• [YOUR GOAL]: Would you transcribe the data word for word?

• [DATASET EXCERPT]:

◇ ◇ ◇

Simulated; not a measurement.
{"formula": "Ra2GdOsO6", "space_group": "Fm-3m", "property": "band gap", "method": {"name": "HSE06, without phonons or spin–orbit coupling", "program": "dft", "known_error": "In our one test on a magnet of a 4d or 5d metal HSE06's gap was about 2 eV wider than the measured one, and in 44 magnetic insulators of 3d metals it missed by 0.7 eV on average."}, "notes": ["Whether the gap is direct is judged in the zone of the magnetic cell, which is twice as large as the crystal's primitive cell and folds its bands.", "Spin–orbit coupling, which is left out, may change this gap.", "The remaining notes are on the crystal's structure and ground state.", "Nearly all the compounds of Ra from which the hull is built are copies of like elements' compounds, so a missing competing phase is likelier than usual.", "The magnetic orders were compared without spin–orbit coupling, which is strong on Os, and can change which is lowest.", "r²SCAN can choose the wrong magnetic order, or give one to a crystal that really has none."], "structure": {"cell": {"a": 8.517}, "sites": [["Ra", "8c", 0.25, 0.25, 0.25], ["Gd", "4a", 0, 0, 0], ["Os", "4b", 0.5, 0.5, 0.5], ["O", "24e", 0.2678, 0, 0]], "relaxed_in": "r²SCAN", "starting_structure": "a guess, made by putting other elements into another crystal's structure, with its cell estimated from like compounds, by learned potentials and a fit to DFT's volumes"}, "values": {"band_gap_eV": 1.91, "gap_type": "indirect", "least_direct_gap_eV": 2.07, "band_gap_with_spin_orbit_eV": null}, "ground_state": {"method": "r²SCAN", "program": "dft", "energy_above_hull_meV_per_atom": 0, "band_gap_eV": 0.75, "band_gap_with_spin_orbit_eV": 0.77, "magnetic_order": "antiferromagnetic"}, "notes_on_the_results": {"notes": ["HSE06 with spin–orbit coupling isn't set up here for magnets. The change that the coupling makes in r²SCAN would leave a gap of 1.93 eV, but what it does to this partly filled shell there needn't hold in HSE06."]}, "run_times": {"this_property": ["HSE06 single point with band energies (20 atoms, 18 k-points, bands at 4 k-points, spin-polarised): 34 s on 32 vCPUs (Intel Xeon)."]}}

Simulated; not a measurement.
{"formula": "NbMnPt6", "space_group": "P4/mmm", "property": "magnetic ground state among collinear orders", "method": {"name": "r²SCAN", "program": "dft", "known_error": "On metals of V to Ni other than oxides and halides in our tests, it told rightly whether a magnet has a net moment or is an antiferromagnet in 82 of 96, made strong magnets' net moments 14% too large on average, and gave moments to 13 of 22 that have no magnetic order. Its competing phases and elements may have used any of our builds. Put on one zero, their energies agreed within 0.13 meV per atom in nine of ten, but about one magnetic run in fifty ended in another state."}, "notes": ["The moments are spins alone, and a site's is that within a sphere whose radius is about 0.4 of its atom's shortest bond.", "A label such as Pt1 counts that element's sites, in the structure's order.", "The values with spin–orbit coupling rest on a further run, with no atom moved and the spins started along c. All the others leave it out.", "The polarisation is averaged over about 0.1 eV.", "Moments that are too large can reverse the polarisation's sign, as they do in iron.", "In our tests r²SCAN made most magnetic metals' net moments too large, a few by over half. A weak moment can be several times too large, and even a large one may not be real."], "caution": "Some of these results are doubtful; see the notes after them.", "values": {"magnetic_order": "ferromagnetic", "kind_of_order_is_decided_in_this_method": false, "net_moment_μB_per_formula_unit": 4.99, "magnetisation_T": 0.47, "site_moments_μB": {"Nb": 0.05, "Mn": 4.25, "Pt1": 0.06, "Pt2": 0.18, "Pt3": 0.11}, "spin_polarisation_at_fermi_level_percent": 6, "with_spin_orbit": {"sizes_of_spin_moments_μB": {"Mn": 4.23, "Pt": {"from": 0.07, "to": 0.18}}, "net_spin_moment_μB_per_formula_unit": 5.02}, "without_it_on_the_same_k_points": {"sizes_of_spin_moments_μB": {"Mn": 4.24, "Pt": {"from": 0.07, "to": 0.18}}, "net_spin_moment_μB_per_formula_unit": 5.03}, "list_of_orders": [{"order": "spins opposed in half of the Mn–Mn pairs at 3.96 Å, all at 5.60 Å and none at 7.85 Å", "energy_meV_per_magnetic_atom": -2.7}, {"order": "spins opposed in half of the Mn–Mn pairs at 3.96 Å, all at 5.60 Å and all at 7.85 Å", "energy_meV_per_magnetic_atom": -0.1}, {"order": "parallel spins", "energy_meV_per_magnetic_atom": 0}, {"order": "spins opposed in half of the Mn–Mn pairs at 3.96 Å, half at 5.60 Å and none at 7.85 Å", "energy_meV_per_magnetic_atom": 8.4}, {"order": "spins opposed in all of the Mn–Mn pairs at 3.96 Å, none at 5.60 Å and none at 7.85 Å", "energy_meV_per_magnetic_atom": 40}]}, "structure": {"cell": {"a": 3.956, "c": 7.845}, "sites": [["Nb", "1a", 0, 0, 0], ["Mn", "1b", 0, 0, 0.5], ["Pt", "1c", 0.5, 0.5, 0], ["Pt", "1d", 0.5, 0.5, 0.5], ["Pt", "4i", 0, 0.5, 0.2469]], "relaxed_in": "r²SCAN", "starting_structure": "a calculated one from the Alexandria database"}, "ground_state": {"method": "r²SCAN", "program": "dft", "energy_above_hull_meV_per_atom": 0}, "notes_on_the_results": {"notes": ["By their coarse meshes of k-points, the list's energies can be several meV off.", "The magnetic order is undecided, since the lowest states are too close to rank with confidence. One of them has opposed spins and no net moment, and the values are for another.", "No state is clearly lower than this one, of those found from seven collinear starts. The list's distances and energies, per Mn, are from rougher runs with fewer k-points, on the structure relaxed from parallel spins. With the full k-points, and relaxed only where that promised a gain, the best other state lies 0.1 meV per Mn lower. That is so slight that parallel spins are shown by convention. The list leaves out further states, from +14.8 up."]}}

◇ ◇ ◇

• [OUTPUT OF THE EXERCISE]:
Simulated; not a measurement.
{"formula": "Ra2GdOsO6", "space_group": "Fm-3m", "property": "band gap", "method": {"name": "HSE06, without phonons or spin–orbit coupling", "program": "dft", "known_error": "In our one test on a magnet of a 4d or 5d metal HSE06's gap was about 2 eV wider than the measured one, and in 44 magnetic insulators of 3d metals it missed by 0.7 eV on average."}, "notes": ["Whether the gap is direct is judged in the zone of the magnetic cell, which is twice as large as the crystal's primitive cell and folds its bands.", "Spin–orbit coupling, which is left out, may change this gap.", "The remaining notes are on the crystal's structure and ground state.", "Nearly all the compounds of Ra from which the hull is built are copies of like elements' compounds, so a missing competing phase is likelier than usual.", "The magnetic orders were compared without spin–orbit coupling, which is strong on Os, and can change which is lowest.", "r²SCAN can choose the wrong magnetic order, or give one to a crystal that really has none."], "structure": {"cell": {"a": 8.517}, "sites": [["Ra", "8c", 0.25, 0.25, 0.25], ["Gd", "4a", 0, 0, 0], ["Os", "4b", 0.5, 0.5, 0.5], ["O", "24e", 0.2678, 0, 0]], "relaxed_in": "r²SCAN", "starting_structure": "a guess, made by putting other elements into another crystal's structure, with its cell estimated from like compounds, by learned potentials and a fit to DFT's volumes"}, "values": {"band_gap_eV": 1.91, "gap_type": "indirect", "least_direct_gap_eV": 2.07, "band_gap_with_spin_orbit_eV": null}, "ground_state": {"method": "r²SCAN", "program": "dft", "energy_above_hull_meV_per_atom": 0, "band_gap_eV": 0.75, "band_gap_with_spin_orbit_eV": 0.77, "magnetic_order": "antiferromagnetic"}, "notes_on_the_results": {"notes": ["HSE06 with spin–orbit coupling isn't set up here for magnets. The change that the coupling makes in r²SCAN would leave a gap of 1.93 eV, but what it does to this partly filled shell there needn't hold in HSE06."]}, "run_times": {"this_property": ["HSE06 single point with band energies (20 atoms, 18 k-points, bands at 4 k-points, spin-polarised): 34 s on 32 vCPUs (Intel Xeon)."]}}

Simulated; not a measurement.
{"formula": "NbMnPt6", "space_group": "P4/mmm", "property": "magnetic ground state among collinear orders", "method": {"name": "r²SCAN", "program": "dft", "known_error": "On metals of V to Ni other than oxides and halides in our tests, it told rightly whether a magnet has a net moment or is an antiferromagnet in 82 of 96, made strong magnets' net moments 14% too large on average, and gave moments to 13 of 22 that have no magnetic order. Its competing phases and elements may have used any of our builds. Put on one zero, their energies agreed within 0.13 meV per atom in nine of ten, but about one magnetic run in fifty ended in another state."}, "notes": ["The moments are spins alone, and a site's is that within a sphere whose radius is about 0.4 of its atom's shortest bond.", "A label such as Pt1 counts that element's sites, in the structure's order.", "The values with spin–orbit coupling rest on a further run, with no atom moved and the spins started along c. All the others leave it out.", "The polarisation is averaged over about 0.1 eV.", "Moments that are too large can reverse the polarisation's sign, as they do in iron.", "In our tests r²SCAN made most magnetic metals' net moments too large, a few by over half. A weak moment can be several times too large, and even a large one may not be real."], "caution": "Some of these results are doubtful; see the notes after them.", "values": {"magnetic_order": "ferromagnetic", "kind_of_order_is_decided_in_this_method": false, "net_moment_μB_per_formula_unit": 4.99, "magnetisation_T": 0.47, "site_moments_μB": {"Nb": 0.05, "Mn": 4.25, "Pt1": 0.06, "Pt2": 0.18, "Pt3": 0.11}, "spin_polarisation_at_fermi_level_percent": 6, "with_spin_orbit": {"sizes_of_spin_moments_μB": {"Mn": 4.23, "Pt": {"from": 0.07, "to": 0.18}}, "net_spin_moment_μB_per_formula_unit": 5.02}, "without_it_on_the_same_k_points": {"sizes_of_spin_moments_μB": {"Mn": 4.24, "Pt": {"from": 0.07, "to": 0.18}}, "net_spin_moment_μB_per_formula_unit": 5.03}, "list_of_orders": [{"order": "spins opposed in half of the Mn–Mn pairs at 3.96 Å, all at 5.60 Å and none at 7.85 Å", "energy_meV_per_magnetic_atom": -2.7}, {"order": "spins opposed in half of the Mn–Mn pairs at 3.96 Å, all at 5.60 Å and all at 7.85 Å", "energy_meV_per_magnetic_atom": -0.1}, {"order": "parallel spins", "energy_meV_per_magnetic_atom": 0}, {"order": "spins opposed in half of the Mn–Mn pairs at 3.96 Å, half at 5.60 Å and none at 7.85 Å", "energy_meV_per_magnetic_atom": 8.4}, {"order": "spins opposed in all of the Mn–Mn pairs at 3.96 Å, none at 5.60 Å and none at 7.85 Å", "energy_meV_per_magnetic_atom": 40}]}, "structure": {"cell": {"a": 3.956, "c": 7.845}, "sites": [["Nb", "1a", 0, 0, 0], ["Mn", "1b", 0, 0, 0.5], ["Pt", "1c", 0.5, 0.5, 0], ["Pt", "1d", 0.5, 0.5, 0.5], ["Pt", "4i", 0, 0.5, 0.2469]], "relaxed_in": "r²SCAN", "starting_structure": "a calculated one from the Alexandria database"}, "ground_state": {"method": "r²SCAN", "program": "dft", "energy_above_hull_meV_per_atom": 0}, "notes_on_the_results": {"notes": ["By their coarse meshes of k-points, the list's energies can be several meV off.", "The magnetic order is undecided, since the lowest states are too close to rank with confidence. One of them has opposed spins and no net moment, and the values are for another.", "No state is clearly lower than this one, of those found from seven collinear starts. The list's distances and energies, per Mn, are from rougher runs with fewer k-points, on the structure relaxed from parallel spins. With the full k-points, and relaxed only where that promised a gain, the best other state lies 0.1 meV per Mn lower. That is so slight that parallel spins are shown by convention. The list leaves out further states, from +14.8 up."]}}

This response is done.